Work, Elastic and Kinetic Energy

[KMjuniormint5]

Homework Statement

The only force acting on a 2.4 kg body as it moves along the positive x-axis has an x component Fx = - 6x N, where x is in meters. The velocity of the body at x = 3.0 m is 8.0 m/s.
- What is the velocity of the body at x = 4.0 m?

Homework Equations

W = $$\Delta$$0.5*m*v^2
that is for kinetic

W = $$\Delta$$0.5kx^2

The Attempt at a Solution

I set the two equations equal to each other since no outside force is acting:
$$\Delta$$0.5*m*v^2 = -$$\Delta$$0.5kx^2 . . .
so . . . .
.5(2.4)(v^2) - .5(2.4)(8^2) = - .5(6)(3^2) - .5(6)(4^2)

is that right for the spring constant or is k = 6*x . . . .?

 

[alphysicist]

Hi KMjuniormint5,

I don't see a spring in this problem so you don't need the spring expression. You have the formula that shows the effect of the work on the kinetic energy. Now what is the formula for the work done by a force?

 

[KMjuniormint5]

w = F*d where d is the distance but it is only in the x direction. . let me try that

 

[KMjuniormint5]

so (-6)(4^2)-(-6)(3^2) = .5(2.4)(v^2)-.5(2.4)(8^2) and solve for v?

 

[alphysicist]

w = F*d where d is the distance but it is only in the x direction. . let me try that

That would apply for a constant force where the force and motion are in the same direction.

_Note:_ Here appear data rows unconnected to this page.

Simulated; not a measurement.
{"formula": "Mg3Au4Ga2", "space_group": "C2/m", "property": "orbital make-up of the electronic states", "method": {"name": "r²SCAN, with Löwdin's projections of the states", "program": "our DFT code", "known_error": "In our tests on 61 crystals, our DFT code and VASP agreed within 0.05 eV on a centre and 1 point on a share nine times in ten, but another choice of orbitals often changes a share by 10 to 60% of itself, and typically moves a centre by 0.1 eV, or by 0.3 for an early metal's d and 0.7 for a metal's p."}, "notes": ["Our DFT code projects the states on free atoms' orbitals, made orthogonal by Löwdin's method, and our own script averages over energy, so counts and shares are approximate.", "A shell's centre is the mean energy of the middle 80% of its filled states, over all its element's atoms, and its marks are the means around their 10% and 90% points. Its count includes its share of the bonds, so a formally empty shell has one too.", "Energies are from the Fermi level, and states are counted down to −12 eV, or −17 for Ga 4s and Ga 4p. A shell may have gaps between its marks, so its centre is a mean and needn't be a level. Weight in a distant band can pull a mark far out, and the centre too.", "Densities of states are of both spins, and are converged to about 5%, except beside narrow peaks and in dips. Those at the Fermi level are averaged over about 0.1 eV, so beside a steep edge they take in its tail.", "These states are calculated without spin–orbit coupling, which would split Au 5d."], "caution": "Some of these results are doubtful; see the notes after them.", "structure": {"cell": {"a": 10.161, "b": 4.422, "c": 8.432, "beta": 121.61}, "sites": [["Mg", "2a", 0, 0, 0], ["Mg", "4i", 0.3449, 0, 0.3176], ["Au", "4i", 0.066, 0, 0.3904], ["Au", "4i", 0.2856, 0, 0.9306], ["Ga", "4i", 0.369, 0, 0.6982]], "relaxed_in": "r²SCAN", "starting_structure": "a calculated one from the Alexandria database"}, "values": {"filled_shells": {"Au 5d": {"electrons_per_atom": 9.7, "centre_eV": -5.15, "lower_mark_eV": -6.4, "upper_mark_eV": -3.7}, "Ga 4s": {"electrons_per_atom": 1.5, "centre_eV": -6.68, "lower_mark_eV": -9.5, "upper_mark_eV": -1.5}, "Ga 4p": {"electrons_per_atom": 2.9, "centre_eV": -3.65, "lower_mark_eV": -7.1, "upper_mark_eV": -0.6}}, "states_at_the_fermi_level_per_eV_per_atom": 0.27, "mean_states_per_eV_per_atom_in_ranges_from_the_fermi_level": {"−1.5 to 0 eV": 0.28, "−0.3 to 0 eV": 0.26, "0 to 0.3 eV": 0.25, "0 to 1.5 eV": 0.25}, "shares_at_the_fermi_level_percent": {"Ga 4p": 38, "Au 5d": 11, "Ga 4s": 7, "the rest": 45}, "states_at_the_fermi_level_per_eV_per_atom_of_its_element": {"Au 5d": 0.066, "Ga 4s": 0.081, "Ga 4p": 0.45}}, "ground_state": {"method": "r²SCAN", "program": "our DFT code", "energy_above_hull_meV_per_atom": 35, "magnetic_order": "none"}, "notes_on_the_results": {"notes": ["Within 1.5 eV of the Fermi level the density of states, per eV and atom and averaged over about 0.1 eV, is highest (0.32) at the lower end of that range. Within 1.5 eV of the Fermi level it is lowest (0.24) at +0.40 eV.", "The rest of the states lies in shells that aren't named, such as most elements' outer s, or in no orbital, as between the atoms. At the Fermi level it is so large that the named shells are a poor description. Most metals' empty p shells aren't projected on, so their neighbours' counts and shares take in part of that weight."]}, "run_times": {"this_property": ["Our DFT code, r²SCAN single point with density of states (9 atoms, 9×9×9 k-mesh, 17×17×17 k-mesh for the density of states): 60 s on 16 vCPUs (AMD EPYC)."]}}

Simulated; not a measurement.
{"formula": "La4Bi2SbN2", "space_group": "C2/m", "property": "Mössbauer parameters", "of": {"nucleus": "121Sb"}, "method": {"name": "r²SCAN+rVV10", "program": "dft", "known_error": "In our tests its isomer shifts missed 16 measured ones by 0.5 mm/s on average, and its quadrupole couplings missed 83 measured ones of various elements, three of them Sb's, by 10% in the median."}, "notes": ["The parameters are for atoms at rest. Velocities are for the γ ray of 37.13 keV. The coupling is eQVzz, for the ground level's tabulated quadrupole moment Q of −543 mb (Stone, IAEA, INDC(NDS)-0833, 2021).", "The isomer shift is against InSb, from the density at the nucleus by a straight line that is fitted to the measured shifts of 16 sites. In our tests that line put InSb itself at +0.47 mm/s, and not at zero. How well it ranks similar crystals hasn't been tested.", "Spin–orbit coupling is left out, which can move the gradients at and beside Bi and Sb. In our tests it moved some heavy elements' by next to nothing, and Bi's in Bi₂Se₃ by over half."], "values": {"sites": {"Sb": {"isomer_shift_mm_per_s": -0.67, "quadrupole_coupling_mm_per_s": -23.4, "Vzz_1e21_V_per_m2": 53.4, "asymmetry": 0.07, "Vzz_axis": "towards a neighbouring Bi"}}}, "structure": {"cell": {"a": 18.046, "b": 4.142, "c": 7.571, "beta": 113.72}, "sites": [["La", "4i", 0.2221, 0, 0.2787], ["La", "4i", 0.4437, 0, 0.6426], ["Bi", "4i", 0.121, 0, 0.7718], ["Sb", "2a", 0, 0, 0], ["N", "4i", 0.3175, 0, 0.6155]], "relaxed_in": "r²SCAN+rVV10", "starting_structure": "a calculated one from the Alexandria database"}, "ground_state": {"method": "r²SCAN+rVV10", "program": "dft", "energy_above_hull_meV_per_atom": 69, "magnetic_order": "none"}, "notes_on_the_results": {"notes": ["By Löwdin's projections, Sb's valence shell holds 1.62 s and 3.54 p electrons, of which the p orbital along the axis of Vzz holds 0.88 electrons, and the two across it 1.33 each on average. These counts move charge from anions to cations, so they compare only between sites with like neighbours, and to about 0.03 electron. In our tests such counts followed large changes of a gradient, but not always those of about 10%. In a few test crystals an s electron was worth about −19 mm/s of shift, and a p electron +1.", "The remaining notes are on the crystal's structure and ground state.", "Spin–orbit coupling takes the ground state's density of states at the Fermi level from 0.14 to 0.18 per eV per atom."]}, "run_times": {"this_property": ["r²SCAN+rVV10 single point with electric field gradients, 2 runs (9 atoms): 24 s (800 k-points) and 48 s (1,760 k-points) on 16 vCPUs (AMD EPYC).", "r²SCAN+rVV10 single point (9 atoms, 405 k-points): 21 s on 16 vCPUs (AMD EPYC).", "Together these used 25 vCPU-minutes."]}}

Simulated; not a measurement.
{"formula": "Fe3RhIr12", "space_group": "P4/mmm", "property": "orbital make-up of the electronic states", "method": {"name": "r²SCAN, with Löwdin's projections of the states", "program": "our DFT code", "known_error": "In our tests on 61 crystals, our DFT code and VASP agreed within 0.05 eV on a centre and 1 point on a share nine times in ten, but another choice of orbitals often changes a share by 10 to 60% of itself, and typically moves a centre by 0.1 eV, or by 0.3 for an early metal's d and 0.7 for a metal's p."}, "notes": ["Our DFT code projects the states on free atoms' orbitals, made orthogonal by Löwdin's method, and our own script averages over energy, so counts and shares are approximate.", "A shell's centre is the mean energy of the middle 80% of its filled states, over all its element's atoms, and its marks are the means around their 10% and 90% points. Its count includes its share of the bonds, so a formally empty shell has one too.", "Energies are from the Fermi level, and states are counted down to −12 eV. A shell may have gaps between its marks, so its centre is a mean and needn't be a level. Weight in a distant band can pull a mark far out, and the centre too.", "Densities of states are of both spins, and are converged to about 5%, except beside narrow peaks and in dips. Those at the Fermi level are averaged over about 0.1 eV, so beside a steep edge they take in its tail.", "The rest of the states lies in shells that aren't named, such as most elements' outer s, or in no orbital, as between the atoms. Most metals' empty p shells aren't projected on, so their neighbours' counts and shares take in part of that weight.", "These states are calculated without spin–orbit coupling, which would split Ir 5d.", "The remaining notes are on the crystal's structure and ground state.", "r²SCAN puts the magnetic metals Cr, Fe and Co too low in energy beside many of their compounds, so one that has been made can seem unstable, most of all where that element is among its competing phases.", "r²SCAN can give a metal moments that are too large, or that the real one lacks, and can choose the wrong order."], "values": {"filled_shells": {"Fe 3d": {"electrons_per_atom": 6.5, "centre_eV": -3.54, "lower_mark_eV": -5.9, "upper_mark_eV": -1.0}, "Rh 4d": {"electrons_per_atom": 8.1, "centre_eV": -3.69, "lower_mark_eV": -6.6, "upper_mark_eV": -1.0}, "Ir 5d": {"electrons_per_atom": 7.9, "centre_eV": -3.58, "lower_mark_eV": -6.4, "upper_mark_eV": -0.7}}, "states_at_the_fermi_level_per_eV_per_atom": 0.83, "mean_states_per_eV_per_atom_in_ranges_from_the_fermi_level": {"−1.5 to 0 eV": 1.09, "−0.3 to 0 eV": 0.99, "0 to 0.3 eV": 0.82, "0 to 1.5 eV": 0.94}, "shares_at_the_fermi_level_percent": {"Ir 5d": 72, "Fe 3d": 12, "Rh 4d": 8, "the rest": 8}, "states_at_the_fermi_level_per_eV_per_atom_of_its_element": {"Fe 3d": 0.53, "Rh 4d": 1.0, "Ir 5d": 0.8}}, "structure": {"cell": {"a": 3.811, "c": 15.272}, "sites": [["Fe", "1a", 0, 0, 0], ["Fe", "2g", 0, 0, 0.248], ["Rh", "1b", 0, 0, 0.5], ["Ir", "1c", 0.5, 0.5, 0], ["Ir", "1d", 0.5, 0.5, 0.5], ["Ir", "2h", 0.5, 0.5, 0.2494], ["Ir", "4i", 0, 0.5, 0.1249], ["Ir", "4i", 0, 0.5, 0.3743]], "relaxed_in": "r²SCAN", "starting_structure": "a calculated one from the Alexandria database"}, "ground_state": {"method": "r²SCAN", "program": "our DFT code", "energy_above_hull_meV_per_atom": 31, "magnetic_order": "antiferromagnetic"}, "notes_on_the_results": {"notes": ["Within 1.5 eV of the Fermi level the density of states, per eV and atom and averaged over about 0.1 eV, is highest (1.50) at +1.45 eV. Within 1.5 eV of the Fermi level it is lowest (0.66) at +0.70 eV."]}, "run_times": {"this_property": ["Our DFT code, r²SCAN single point with density of states (32 atoms, 225 k-points, 1,377-point k-mesh for the density of states, spin-polarised): 8.9 min on 16 vCPUs (Intel Xeon)."]}}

However, this force varies with x, so you need to use the integral form.

 

[KMjuniormint5]

take the intergal of F*d? . . .

 

[alphysicist]

For a particle moving in the x direction, the work done is:

$$W \equiv \int\limits_{x_i}^{x_f} F_x \ dx$$

 

[KMjuniormint5]

so the force is going to .5*(-6)(x)^2 with xi = 3 and xf = 4

 

[alphysicist]

so the force is going to .5*(-6)(x)^2 with xi = 3 and xf = 4

(You said force, but I'm sure you meant work.) Yes, that will be the work done from xi to xf once you evaluate it with the limits. Once you have that you can relate it to the change in kinetic energy.

On looking back at this thread, I have to apologize. That force is the force of a spring, of course, so what we are doing will lead back to something like what you were doing in your first thread.

The work for a spring is:

$$W = -\frac{1}{2} k x_f^2 + \frac{1}{2}k x_i^2$$

which is the kind of idea you had for the work done originally. You did have a sign error in that equation, but if you use the above you should get the correct sign.

 

[KMjuniormint5]

ok ya. . .i was just confused about the spring part because they said to use the spring equation. . .all i had wrong was the sign. . . thanks a lot!